Toth’s Trail of the Whispering Giants, which includes statues in Little Rock and Broken Bow, Okla., has become something of a cult phenomenon. Enthusiasts follow the trail, checking locations off a checklist as they go.
The Texarkana piece is on many older lists, and visitors arrive expecting to see the statue. A manila folder containing a photograph of the statue, a 1990 letter from Daniels announcing its removal and a Texarkana Gazette clipping detailing its plight is as close as they come.
The visitor traffic has slowed over the years, but there is still a steady trickle.
“We do occasionally still have people come in and want to know, ‘Where’s the big Indian?’” said Linda Vaughn, a supervisor at the travel information center. “That’s what they call it, the big Indian.”
It left an impression on those who saw it.
“It was awesome,” Daniels recalled, even as the elements took their toll.
It might have been saved had it been moved inside or protected from the weather early on, but by the time it was moved, the damage was deeper than the cracked and weather-beaten face.
“It just stopped the weathering process,” Shoptaw said about the move. “It was already pretty rotten in the center. It caught a lot of weather standing out in the open like it did. Probably, had it been in a drier climate with less humidity than we have in Arkansas and Texas, the life of it would have been longer.”
‘Something magnificent’
Toth has settled down somewhat since his days traversing the country in a modified Dodge van, pausing to carve his statues. He spends most of his time in Florida, where he has a studio and two college-age daughters.
He has also moved on from his most well-known project. His most recent statue, number 73, is an effigy of St. Olaf, a medieval Hungarian king, that stands on the banks of the Danube River.
No. 74 will be along the Ganges River in India, near where Mother Teresa tended slum dwellers. Toth also has plans for sculptures in Jeruselem and at the site of Auschwitz concentration camp in Poland.
Most on his mind at the moment is a tribute to contemporary tragedies. He’s creating a 50-foot depiction of a phoenix rising from the proverbial ash of New Orleans after Hurricane Katrina and the Gulf oil spill.
The project is stalled for lack of support from city leaders.
Toth hasn’t completely forsaken his old work. He still revisits his monuments on request to give them a facelift, as he did in September in Broken Bow. He would have done the same for Texarkana, save for one thing: “They didn’t ask.”
It’s a bit late for renovations now, but hope isn’t lost for those waiting for the day when a 30-foot tall wooden American Indian head once again graces Texarkana.

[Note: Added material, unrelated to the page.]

[r²SCAN+D4] Au1 F7 Xe1 (space group P1): lattice energy = 107.0 kJ mol⁻¹
[r²SCAN+D4] SBr2 (space group Pnn2): lattice energy = 47.6 kJ mol⁻¹, non-dispersion-corrected lattice energy = 23.5 kJ mol⁻¹
[r²SCAN+D4] N2 O4 S6 (space group P1): lattice energy = 164.8 kJ mol⁻¹
[r²SCAN+D4] SbBr3 (space group Pnma): lattice energy = 74.0 kJ mol⁻¹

“If there’s someone really interested, absolutely,” Toth said. “I would love to make something magnificent and wonderful and more durable.”
That said, it wouldn’t be a small commitment. Toth donates his time and the statues, but he asks that people kick in a couple of thousand dollars to help offset travel costs.
He would also need a tree, and not just any would do. Citizens would have to petition Sequoia National Park for a felled hardwood, which the park has done once for Toth, but only begrudgingly.
When you ask him to come down, just don’t call him “that totem pole guy.” It’s a name he’s bristled at throughout his career, and it’s based on a fundamental misunderstanding of his work, he said.
His canvas is broader.
“I have a gift,” he said. “God gave me a gift, and this is my mission in life—to chronicle the epic struggle of all man facing the pain of injustice, tyranny and all that.”